→ **TASK LIST**:
A) According to the excerpt on the qcom_icc code review, which version is meant to contain the fix for the function name?
B) Check these statements against the excerpt on the qcom_icc code review. For each one, reply yes if it agrees or no if it does not, and quote the deciding words exactly: (i) The suggested function would let the indenting of the list_for_each_entry be avoided. (ii) The name qcom_icc_set() is used nowhere else. (iii) In the suggested code, dst->peak_bw is returned if qp->per_core_dcvs is set.

Maybe make this a function like

agg_peak = qcom_icc_calc_aggregate_peak();

so the indenting of the list_for_each_entry can be avoided


if (qp->per_core_dcvs)
return dst->peak_bw;


list_for_each_entry(n, &provider->nodes, node_list)
provider->aggregate(n, 0, n->avg_bw, n->peak_bw, &agg_avg,
&agg_peak);

return agg_peak;


you get the idea.

Thanks, will fix this in v5.

@@ -173,7 +235,10 @@ static int qcom_icc_set(struct icc_node *src, struct icc_node *dst)

This function name really should be different. There are other
qcom_icc_set()s already so the tag space is cluttered.

will address this in v5.
break;
}

- writel_relaxed(index, qp->base + qp->reg_perf_state);
+ if (qp->per_core_dcvs)

→ **PROVIDED MATERIAL**:
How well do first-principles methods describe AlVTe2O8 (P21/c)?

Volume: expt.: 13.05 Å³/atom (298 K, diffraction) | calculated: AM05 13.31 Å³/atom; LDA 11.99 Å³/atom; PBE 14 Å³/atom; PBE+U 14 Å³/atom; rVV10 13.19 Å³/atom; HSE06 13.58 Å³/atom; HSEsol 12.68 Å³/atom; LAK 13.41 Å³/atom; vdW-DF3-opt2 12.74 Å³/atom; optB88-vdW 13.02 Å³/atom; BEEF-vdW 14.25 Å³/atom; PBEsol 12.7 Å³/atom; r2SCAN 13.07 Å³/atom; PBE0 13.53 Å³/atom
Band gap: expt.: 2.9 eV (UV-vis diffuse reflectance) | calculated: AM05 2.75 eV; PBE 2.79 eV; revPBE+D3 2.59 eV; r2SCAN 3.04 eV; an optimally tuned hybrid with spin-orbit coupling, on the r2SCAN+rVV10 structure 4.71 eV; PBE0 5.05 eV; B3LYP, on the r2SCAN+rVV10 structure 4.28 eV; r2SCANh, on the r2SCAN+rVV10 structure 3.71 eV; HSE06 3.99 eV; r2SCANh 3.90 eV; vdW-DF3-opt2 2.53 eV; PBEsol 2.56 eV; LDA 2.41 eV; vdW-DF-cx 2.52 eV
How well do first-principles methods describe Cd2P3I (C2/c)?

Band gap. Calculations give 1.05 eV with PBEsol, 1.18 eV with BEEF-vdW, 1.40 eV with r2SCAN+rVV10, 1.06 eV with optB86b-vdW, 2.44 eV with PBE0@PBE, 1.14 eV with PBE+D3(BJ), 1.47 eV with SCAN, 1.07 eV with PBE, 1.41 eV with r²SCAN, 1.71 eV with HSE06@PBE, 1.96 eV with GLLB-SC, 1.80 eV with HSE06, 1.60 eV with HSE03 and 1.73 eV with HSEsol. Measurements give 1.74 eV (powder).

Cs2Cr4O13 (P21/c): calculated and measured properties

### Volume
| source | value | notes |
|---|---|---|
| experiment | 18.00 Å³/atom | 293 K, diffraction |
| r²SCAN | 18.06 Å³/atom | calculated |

→ **TASK-BY-TASK OUTPUTS**:
A) v5

B) (i) Yes: "so the indenting of the list_for_each_entry can be avoided". (ii) No: "There are other qcom_icc_set()s already". (iii) Yes: "if (qp->per_core_dcvs)" followed by "return dst->peak_bw;".